→ **PASSAGE SHOWN**
◆ ◆ ◆

However much we moan about it, most of us cherish our routines, need that steady rhythm in our life for peace, stability and joy. An extension to routine is tradition, the bells of the festivities / seasons that cement us to life’s path, that unite families and friends, that bring together our loved ones for celebrations. Traditions at times of life and death. Together being the keyword.

One such tradition is celebrated by many today and I want to wish everyone a very Happy 1st  Advent.

As young we would gather on each Sunday staring at the unlit candles, the four red lights signifying to me an unquantifiable long run until Christmas. The patience needed for those four weeks was not within my grasp as in my excitement I would physically become sick. Older and maybe even a little bit wiser I now treasure the whole peace of December, the calm Sundays, the significance of that first light.


Another tradition is the star in the window, a beacon of hope and belief in life itself I feel. A sparkle of joy from our window to passers by walking their dogs in the grey drizzle, to the school children walking through the early frosty morning.

◆ ◆ ◆

→ **ABOUT THIS TASK**
According to the passage on Advent traditions, what color were the four lights that the family would gather around on each Sunday?

◆ ◆ ◆

Relaxed structures: Pm-3m ZrRh3(111) on Fm-3m LaSb(100)

5 cells of ZrRh3(111) on 6 of LaSb(100), with [1-21] along [011]; the film is strained by +0.0% and −3.7% in the plane and +1.3% along its normal. The learned potential PET-MAD placed the film on the substrate, for up to three pairs of terminations. DFT then relaxed up to 6 Å on each side of the interface, with the rest of the substrate held and the rest of the film rigid, and the same atoms of each slab alone.

The interface (24 La, 90 Rh, 24 Sb and 30 Zr atoms), relaxed in r2SCAN+rVV10:
168
Lattice="-9.2471 0 0 -4.6235 -13.8706 0 0 0 38.4" pbc="T T F"
Sb -9.251 -13.856 7.357
Sb -4.627 -13.856 7.357
Sb -9.251 -9.233 7.357
Sb -4.627 -9.233 7.357
Sb -9.251 -4.609 7.357
Sb -4.627 -4.609 7.357
La -11.559 -11.541 7.518
La -6.935 -11.541 7.518
La -6.935 -6.918 7.518
La -2.312 -6.918 7.518
La -6.935 -2.294 7.518
La -2.312 -2.294 7.518
La -9.242 -13.858 10.646
La -4.619 -13.858 10.646
La -9.242 -9.234 10.646
La -4.619 -9.234 10.646
La -9.242 -4.611 10.646
La -4.619 -4.611 10.646
Sb -11.563 -11.548 10.676
Sb -6.94 -11.548 10.676
Sb -6.94 -6.924 10.676
Sb -2.316 -6.924 10.676
Sb -6.94 -2.301 10.676
Sb -2.316 -2.301 10.676
Sb -9.248 -13.866 13.839
Sb -9.248 -9.245 13.836
La -11.592 -11.556 13.894
La -6.913 -11.554 13.926
Sb -4.646 -9.241 13.891
La -6.939 -6.92 13.945
La -2.337 -6.927 13.921
Sb -9.264 -4.616 13.922
Sb -4.642 -4.623 13.922
La -6.961 -2.312 13.921
La -2.316 -2.318 13.946
Sb -0.023 0.001 13.892
La -9.339 -13.816 16.975
La -9.336 -9.304 16.97
Sb -11.528 -11.556 17.151
La -4.64 -9.223 17.181
Sb -2.358 -7.041 17.215
La -9.387 -4.732 17.205
La -4.76 -4.522 17.204
Sb -6.984 -2.209 17.226
La -0.021 -0.029 17.182
Sb -6.88 -11.56 17.434
Sb -6.998 -6.981 17.384
Sb -2.38 -2.273 17.378
Rh -10.141 -7.347 19.527
Rh -5.518 -1.922 19.536
Rh -10.175 -12.931 19.583
Rh -5.578 -12.928 19.647
Rh -10.173 -10.212 19.579
Rh -5.575 -10.213 19.647
Rh -5.537 -7.423 19.642
Rh -0.913 -1.85 19.638
Rh -3.221 -8.79 19.663
Rh -7.865 -5.966 19.711
Rh -3.239 -3.308 19.706
Rh -7.846 -0.485 19.661
Rh -7.931 -11.574 19.793
Rh -5.524 -4.706 19.767
Rh -10.146 -4.567 19.767
Zr -12.53 -11.575 19.904
Zr -7.86 -8.764 19.902
Zr -3.207 -6.05 19.906
Zr -7.83 -3.227 19.909
Zr -3.239 -0.515 19.903
Zr -10.915 -8.795 21.89
Zr -6.293 -0.483 21.891
Rh -13.239 -12.984 22.004
Rh -8.625 -12.969 22.022
Rh -10.907 -11.575 22.025
Zr -6.305 -11.574 21.982
Rh -8.625 -10.182 22.017
Rh -3.993 -10.166 22.007
Rh -6.283 -8.798 21.987
Rh -8.624 -7.396 22.001
Rh -3.996 -7.43 22.01
Rh -10.895 -6.036 22.024
Zr -6.298 -6.039 21.991
Rh -8.599 -4.647 22.042
Rh -3.975 -4.633 22.043
Rh -6.272 -3.241 22.025
Zr -1.675 -3.237 21.991
Rh -4.001 -1.884 21.999
Rh -8.621 -1.849 22.014
Rh -1.66 -0.48 21.987
Rh -11.67 -12.967 24.265
Rh -7.053 -12.958 24.274
Zr -9.359 -11.575 24.322
Rh -4.744 -11.576 24.28
Rh -11.67 -10.18 24.262
Rh -7.054 -10.191 24.276
Rh -9.374 -8.802 24.272
Zr -4.741 -8.804 24.317
Rh -11.668 -7.425 24.276
Rh -7.049 -7.413 24.277
Zr -9.356 -6.025 24.325
Rh -4.739 -6.034 24.29
Rh -7.045 -4.64 24.288
Rh -2.419 -4.639 24.287
Zr -4.732 -3.255 24.325
Rh -9.363 -3.248 24.291
Rh -7.043 -1.851 24.275
Rh -2.426 -1.866 24.279
Zr -9.365 -0.475 24.317
Rh -4.75 -0.482 24.272
Rh -10.11 -12.964 26.567
Rh -5.486 -12.964 26.567
Zr -12.422 -11.577 26.567
Rh -7.798 -11.577 26.567
Rh -10.11 -10.19 26.567
Rh -5.486 -10.19 26.567
Zr -7.798 -8.803 26.567
Rh -3.174 -8.803 26.567
Rh -10.11 -7.415 26.567
Rh -5.486 -7.415 26.567
Rh -7.798 -6.028 26.567
Zr -3.175 -6.028 26.567
Rh -10.11 -4.641 26.567
Rh -5.486 -4.641 26.567
Zr -7.798 -3.254 26.567
Rh -3.175 -3.254 26.567
Rh -5.486 -1.867 26.567
Rh -0.863 -1.867 26.567
Rh -7.798 -0.48 26.567
Zr -3.175 -0.48 26.567
Rh -13.165 -12.97 28.844
Rh -8.539 -12.958 28.843
Rh -10.851 -11.578 28.847
Zr -6.227 -11.575 28.846
Rh -8.541 -10.196 28.844
Rh -3.915 -10.184 28.843
Zr -10.85 -8.801 28.846
Rh -6.228 -8.804 28.847
Rh -8.539 -7.41 28.843
Rh -3.917 -7.422 28.844
Rh -10.851 -6.03 28.847
Zr -6.227 -6.027 28.846
Rh -8.541 -4.648 28.844
Rh -3.915 -4.636 28.843
Rh -6.228 -3.256 28.847
Zr -1.603 -3.253 28.846
Rh -8.539 -1.862 28.843
Rh -3.917 -1.874 28.844
Zr -6.227 -0.479 28.846
Rh -1.604 -0.481 28.847
Rh -11.588 -12.972 31.086
Rh -6.961 -12.957 31.085
Zr -9.282 -11.58 31.065
Rh -4.661 -11.579 31.072
Rh -11.585 -10.182 31.085
Rh -6.964 -10.198 31.086
Rh -9.284 -8.805 31.072
Zr -4.658 -8.806 31.065
Rh -11.588 -7.424 31.086
Rh -6.961 -7.408 31.085
Zr -9.282 -6.032 31.065
Rh -4.661 -6.031 31.072
Rh -6.964 -4.65 31.086
Rh -2.338 -4.634 31.085
Rh -9.284 -3.256 31.072
Zr -4.658 -3.258 31.065
Rh -6.961 -1.86 31.085
Rh -2.341 -1.876 31.086
Zr -9.282 -0.484 31.065
Rh -4.661 -0.482 31.072

The strained slab of Pm-3m ZrRh3(111) alone (90 Rh and 30 Zr atoms), relaxed in r2SCAN+rVV10:
120
Lattice="-9.2471 0 0 -4.6235 -13.8706 0 0 0 25.6" pbc="T T F"
Rh -10.199 -12.971 7.134
Rh -5.575 -12.956 7.126
Rh -7.887 -11.577 7.136
Rh -10.198 -10.182 7.126
Rh -5.576 -10.197 7.134
Rh -3.263 -8.803 7.136
Rh -10.199 -7.423 7.134
Rh -5.574 -7.408 7.126
Rh -7.886 -6.029 7.136
Rh -10.198 -4.634 7.126
Rh -5.576 -4.648 7.134
Rh -3.263 -3.255 7.136
Rh -5.575 -1.86 7.126
Rh -0.952 -1.874 7.134
Rh -7.886 -0.48 7.136
Zr -12.5 -11.577 7.165
Zr -7.876 -8.802 7.165
Zr -3.253 -6.029 7.166
Zr -7.876 -3.254 7.165
Zr -3.253 -0.481 7.166
Rh -13.24 -12.953 9.376
Rh -8.617 -12.971 9.375
Rh -10.934 -11.576 9.375
Zr -6.313 -11.576 9.372
Rh -8.617 -10.179 9.376
Rh -3.994 -10.197 9.375
Zr -10.937 -8.802 9.372
Rh -6.31 -8.802 9.375
Rh -8.617 -7.423 9.375
Rh -3.993 -7.405 9.376
Rh -10.934 -6.028 9.375
Zr -6.313 -6.028 9.372
Rh -8.617 -4.63 9.376
Rh -3.994 -4.648 9.376
Rh -6.31 -3.253 9.375
Zr -1.69 -3.254 9.371
Rh -8.617 -1.874 9.375
Rh -3.993 -1.856 9.376
Zr -6.313 -0.48 9.372
Rh -1.687 -0.479 9.375
Rh -11.676 -12.959 11.651
Rh -7.054 -12.961 11.652
Zr -9.368 -11.571 11.683
Rh -4.745 -11.572 11.652
Rh -11.678 -10.187 11.652
Rh -7.053 -10.185 11.651
Rh -9.368 -8.798 11.652
Zr -4.744 -8.797 11.683
Rh -11.676 -7.411 11.651
Rh -7.054 -7.413 11.652
Zr -9.367 -6.023 11.683
Rh -4.745 -6.024 11.652
Rh -7.053 -4.637 11.651
Rh -2.431 -4.639 11.652
Rh -9.368 -3.25 11.652
Zr -4.744 -3.249 11.683
Rh -7.055 -1.865 11.652
Rh -2.429 -1.863 11.651
Zr -9.367 -0.475 11.683
Rh -4.745 -0.476 11.652
Rh -10.115 -12.962 13.939
Rh -5.491 -12.962 13.939
Zr -12.427 -11.575 13.939
Rh -7.803 -11.575 13.939
Rh -10.115 -10.188 13.939
Rh -5.491 -10.188 13.939
Zr -7.803 -8.801 13.939
Rh -3.179 -8.801 13.939
Rh -10.115 -7.413 13.939
Rh -5.491 -7.413 13.939
Rh -7.803 -6.027 13.939
Zr -3.179 -6.027 13.939
Rh -10.115 -4.639 13.939
Rh -5.491 -4.639 13.939
Zr -7.803 -3.252 13.939
Rh -3.179 -3.252 13.939
Rh -5.491 -1.865 13.939
Rh -0.868 -1.865 13.939
Rh -7.803 -0.478 13.939
Zr -3.18 -0.478 13.939
Rh -13.17 -12.968 16.216
Rh -8.544 -12.957 16.215
Rh -10.856 -11.576 16.219
Zr -6.232 -11.573 16.218
Rh -8.546 -10.194 16.216
Rh -3.92 -10.182 16.215
Zr -10.855 -8.799 16.218
Rh -6.233 -8.802 16.219
Rh -8.544 -7.408 16.215
Rh -3.922 -7.42 16.216
Rh -10.856 -6.028 16.219
Zr -6.232 -6.025 16.218
Rh -8.546 -4.646 16.216
Rh -3.92 -4.634 16.215
Rh -6.233 -3.254 16.219
Zr -1.608 -3.251 16.218
Rh -8.544 -1.86 16.215
Rh -3.922 -1.872 16.216
Zr -6.232 -0.477 16.218
Rh -1.609 -0.479 16.219
Zr -9.287 -11.579 18.437
Rh -4.666 -11.577 18.444
Rh -9.29 -8.803 18.444
Zr -4.663 -8.804 18.437
Zr -9.287 -6.03 18.437
Rh -4.666 -6.029 18.444
Rh -9.29 -3.255 18.444
Zr -4.663 -3.256 18.437
Zr -9.287 -0.482 18.437
Rh -4.666 -0.48 18.444
Rh -11.593 -12.97 18.458
Rh -6.966 -12.955 18.457
Rh -11.59 -10.181 18.457
Rh -6.969 -10.196 18.458
Rh -11.593 -7.422 18.458
Rh -6.966 -7.406 18.457
Rh -6.969 -4.648 18.458
Rh -2.343 -4.632 18.457
Rh -6.966 -1.858 18.457
Rh -2.346 -1.874 18.458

◆ ◆ ◆

→ **WRITTEN SOLUTION**
Red.